I'm trying to follow the demonstration of the Cauchy-Schwarz's inequality proof given in http://mathworld.wolfram.com/SchwarzsInequality.html.
I am stuck at the last step, namely that $\langle \bar g , f \rangle \langle f , \bar g \rangle \leq \langle \bar f , f \rangle \langle \bar g , g \rangle \Rightarrow |\langle f , g \rangle |^2 \leq \langle f , f \rangle \langle g , g \rangle$.

I don't know.

## The Attempt at a Solution

$\langle \bar g , f \rangle \langle f , \bar g \rangle \leq \langle \bar f , f \rangle \langle \bar g , g \rangle \Rightarrow \langle \bar f , g \rangle \langle \bar f , g \rangle \leq \langle \bar f , f \rangle \langle \bar g , g \rangle$. I'm stuck here.
I know that $||f||=\sqrt {\langle f , f \rangle}$ but I don't even know if I can use this fact. Any tip is appreciated.

Gold Member
I've made some progress I think.
Mathworld didn't specify it explicitely but I think that f and g are real functions.
So that I reach $\langle \bar g , f \rangle \langle f , \bar g \rangle \leq \langle \bar f , f \rangle \langle \bar g , g \rangle \Rightarrow \langle \bar f , g \rangle \langle \bar f , g \rangle \leq \langle \bar f , f \rangle \langle \bar g , g \rangle \Rightarrow \langle f , g \rangle ^2 \leq \langle f , f \rangle \langle g , g \rangle$. So I "almost" reach the proof. I have a missing absolute value though. Any idea why?

Gold Member
Ok I got it wrong, f and g aren't real valued function because lambda (which is complex) is defined by some inner products involving f and g and their complex conjugate only.
If someone could tell me how to understand the last step I'd be grateful.

HallsofIvy
Homework Helper
I've made some progress I think.
Mathworld didn't specify it explicitely but I think that f and g are real functions.
So that I reach $\langle \bar g , f \rangle \langle f , \bar g \rangle \leq \langle \bar f , f \rangle \langle \bar g , g \rangle \Rightarrow \langle \bar f , g \rangle \langle \bar f , g \rangle \leq \langle \bar f , f \rangle \langle \bar g , g \rangle \Rightarrow \langle f , g \rangle ^2$
This is incorrect. $\langle f, g\rangle^2$ is a complex number. You want $\left|\langle f, g\rangle\right|^2$.

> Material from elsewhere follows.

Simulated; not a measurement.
{"material": "amorphous Hf₆₀Y₃₄Nb₆ oxide", "nominal_atomic_percent": {"Hf": 20.98, "Nb": 2.1, "O": 65.03, "Y": 11.89}, "how_its_cells_were_made": "The learned potential PET-MAD-S 1.6 cooled 6 melts of about 100 atoms (starting temperature 4200 to 4500 K) at 93 to 300 K/ps, with its pressure corrected to DFT's, to 45% of their starting temperature, and then to 300 K in a few ps. VASP, in r²SCAN+rVV10 without spin, then relaxed each glass's atoms and volume at 0 K. Springs kept the hot anions from pairing. So fast a quench leaves more disorder than a real glass has, and the composition may really crystallise or unmix.", "cell": "Number 3 of 6. One cell's values scatter about the glass's.", "atoms_in_the_cell": {"Hf": 21, "Nb": 2, "O": 65, "Y": 12}, "structure": {"method": "A learned potential's quench, last relaxed in r²SCAN+rVV10 by our DFT code.", "cubic_cell_side_angstrom": 10.808, "positions_angstrom": {"Hf": [[3.59, 1.23, 5.97], [7.09, 8.78, 9.53], [4.73, 4.51, 6.25], [3.53, 9.35, 4.39], [2.46, 6.46, 9.64], [5.35, 6.56, 0.67], [7.14, 1.14, 10.64], [6.45, 10.34, 6.03], [8.93, 7.02, 1.85], [7.11, 2.36, 7.5], [9.01, 1.59, 3.13], [1.47, 9.81, 8.93], [4.41, 8.04, 7.18], [1.7, 1.66, 0.4], [4.5, 9.72, 0.57], [5.89, 2.39, 3.92], [10.26, 1.48, 6.53], [1.46, 1.79, 3.7], [9.84, 3.62, 9.45], [7.27, 6.1, 7.65], [4.67, 4.1, 9.49]], "Nb": [[9.72, 8.82, 6.96], [4.19, 1.04, 8.96]], "O": [[9.35, 5.04, 0.35], [5.93, 0.35, 1.28], [0.36, 3.06, 0.06], [0.91, 5.3, 8.84], [8.17, 8.08, 3.32], [8.46, 9.43, 5.7], [4.54, 6.55, 2.49], [1.25, 2.2, 5.79], [10.71, 10.46, 7.32], [9.71, 5.61, 3.0], [3.66, 5.3, 0.02], [5.38, 0.92, 7.33], [8.33, 2.02, 1.18], [0.24, 8.26, 8.39], [8.98, 10.49, 2.34], [7.91, 0.61, 7.1], [3.72, 7.85, 0.14], [8.79, 2.88, 6.35], [0.91, 0.61, 2.0], [5.79, 8.86, 4.51], [6.0, 2.85, 5.88], [3.74, 2.89, 7.39], [6.1, 4.76, 10.7], [1.23, 8.91, 10.68], [3.11, 0.06, 10.4], [10.56, 2.98, 3.36], [1.69, 8.57, 3.79], [6.09, 7.03, 9.25], [3.61, 5.4, 8.23], [0.53, 0.49, 9.98], [8.86, 5.16, 8.47], [4.17, 9.85, 6.33], [2.36, 0.17, 4.68], [8.75, 8.0, 10.8], [5.78, 2.23, 9.45], [0.07, 2.66, 8.07], [6.17, 4.36, 7.94], [1.07, 6.32, 0.32], [5.44, 3.19, 2.15], [2.95, 4.93, 5.5], [6.21, 8.54, 0.67], [2.16, 2.93, 2.06], [2.73, 0.47, 7.88], [3.33, 2.52, 10.01], [7.82, 3.25, 3.54], [3.38, 7.64, 5.52], [10.31, 0.71, 4.54], [10.65, 7.95, 5.66], [10.55, 8.26, 2.01], [5.5, 6.43, 6.46], [8.26, 2.46, 9.31], [7.04, 6.18, 1.94], [8.24, 10.44, 10.09], [1.85, 5.78, 2.9], [5.44, 4.67, 4.34], [3.87, 9.49, 2.4], [7.37, 0.79, 4.09], [5.05, 0.55, 4.65], [3.55, 2.56, 4.35], [2.92, 8.22, 8.49], [6.27, 8.95, 7.52], [8.48, 7.84, 8.15], [7.9, 6.02, 5.75], [5.53, 10.42, 9.62], [0.26, 5.09, 5.88]], "Y": [[10.15, 9.96, 0.53], [7.43, 4.08, 1.47], [10.08, 6.69, 9.59], [10.26, 9.33, 3.88], [0.42, 4.57, 1.72], [1.55, 6.54, 4.92], [6.87, 9.82, 2.79], [3.68, 4.48, 2.97], [2.0, 7.78, 1.75], [1.64, 4.02, 7.16], [6.34, 6.72, 4.17], [9.29, 4.55, 4.91]]}}, "density": {"method": "The volume that VASP's r²SCAN+rVV10 gave after the learned potential's quench.", "known_error": "It was 4% from the measured density (root mean square) in 45 oxide glasses and dense films.", "g_per_cm3": 7.95}, "thermal_conductivity": {"method": "Calculated by the harmonic theory of Allen and Feldman, in r²SCAN+rVV10 without spin, by our plane-wave PAW DFT code. That relaxed the cell's atoms again at its volume, to 0.003 eV/Å, and found its force constants by perturbation theory, at 500 eV and Γ. They were interpolated to 4×4×4 wavevectors, with the long-ranged forces of the Born charges. A mode's diffusivity sums its couplings to the others by the heat flux, and we gave that sum's delta function a Gaussian's standard deviation of 1.1 meV, which is four spacings of the lower half of the modes. The modes have Bose–Einstein statistics, and the structure is frozen at every temperature. Anharmonicity, the long free paths of sound waves, any electrons' heat and a film's interfaces are left out.", "known_error": "It usually reads low, and it failed its check on films. For about 55 bulk oxide glasses at room temperature, it gave a median 0.8 of the measured value, and 0.65 to 1.1 for eight in ten. About a quarter of those were measured as diffusivities, which we multiplied by our own heat capacities. For 19 oxide and nitride films the median was 0.8 too, but that range was 0.5 to 1.6, and it predicted the changes between one laboratory's films no better than assuming none. In–Zn and In–Ga–Zn oxides read 0.45 to 0.75, and no oxide of Hf or Zr could be checked. Other temperatures are nearly unchecked, and the cold values can be much lower still, as Si₃N₄'s was at 100 K.", "cautions": ["Some of these results are doubtful; see the notes after them."], "at_300_k_w_per_m_k": 0.861, "along_x_y_and_z_at_300_k_w_per_m_k": [0.826, 0.892, 0.866], "by_temperature_w_per_m_k": {"100 K": 0.435, "150 K": 0.596, "200 K": 0.716, "250 K": 0.801, "300 K": 0.861, "400 K": 0.936, "500 K": 0.976, "600 K": 1.0}, "notes_on_the_results": {"cautions": ["In this cell, some interpolated modes away from Γ are imaginary, and are left out."]}}, "dielectric_response": {"method": "Perturbation theory in r²SCAN+rVV10 by our DFT code, on a shifted 2×2×2 mesh, with the ions' part from the harmonic modes at Γ. One soft mode can dominate that part in a cell.", "known_error": "These weren't themselves checked against measurements. In 356 oxide cells both constants were a median 2% above those of a method in VASP, whose static constant erred by about 25% against measured oxides. That one was 1.6 to 1.8 times too high for five of nine films with much La or Zr, and only 0.4 to 0.6 of the four highest measured constants, those of Nb₂O₅, SrTa₂O₆, LaLuO₃ and a bismuth borate.", "electronic_dielectric_constant": 4.33, "static_dielectric_constant": 21.3, "mean_born_charges_e": {"Hf": 4.9, "Nb": 5.49, "O": -2.47, "Y": 3.88}}, "notes_on_the_results": {"remarks": ["1 of the 6 melts showed Bragg peaks at first, and ended amorphous only when cooled again, faster."]}, "run_times": ["r²SCAN+rVV10 relaxation, perturbation theory with a field and Allen–Feldman sums in our DFT code (100 atoms): 828 s on 16 vCPUs (AMD EPYC)."]}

$\leq \langle f , f \rangle \langle g , g \rangle$. So I "almost" reach the proof. I have a missing absolute value though. Any idea why?
Again, those are wrong. You want $\langle f, \bar f\rangle= |f|^2$ and $\langle g, \bar g\rangle= |g|^2$.

Gold Member
Thanks HallsofIvy!
This is incorrect. $\langle f, g\rangle^2$ is a complex number. You want $\left|\langle f, g\rangle\right|^2$.
Yeah you are right, I realized this in my previous post.

You want $\langle f, \bar f\rangle= |f|^2$ and $\langle g, \bar g\rangle= |g|^2$.
Ok... How do I prove these, for any inner product? I'm looking at the properties of Hermitian inner product given there: http://mathworld.wolfram.com/HermitianInnerProduct.html but I've no clue how to relate it with the $|.|^2$ (same as norm squared?)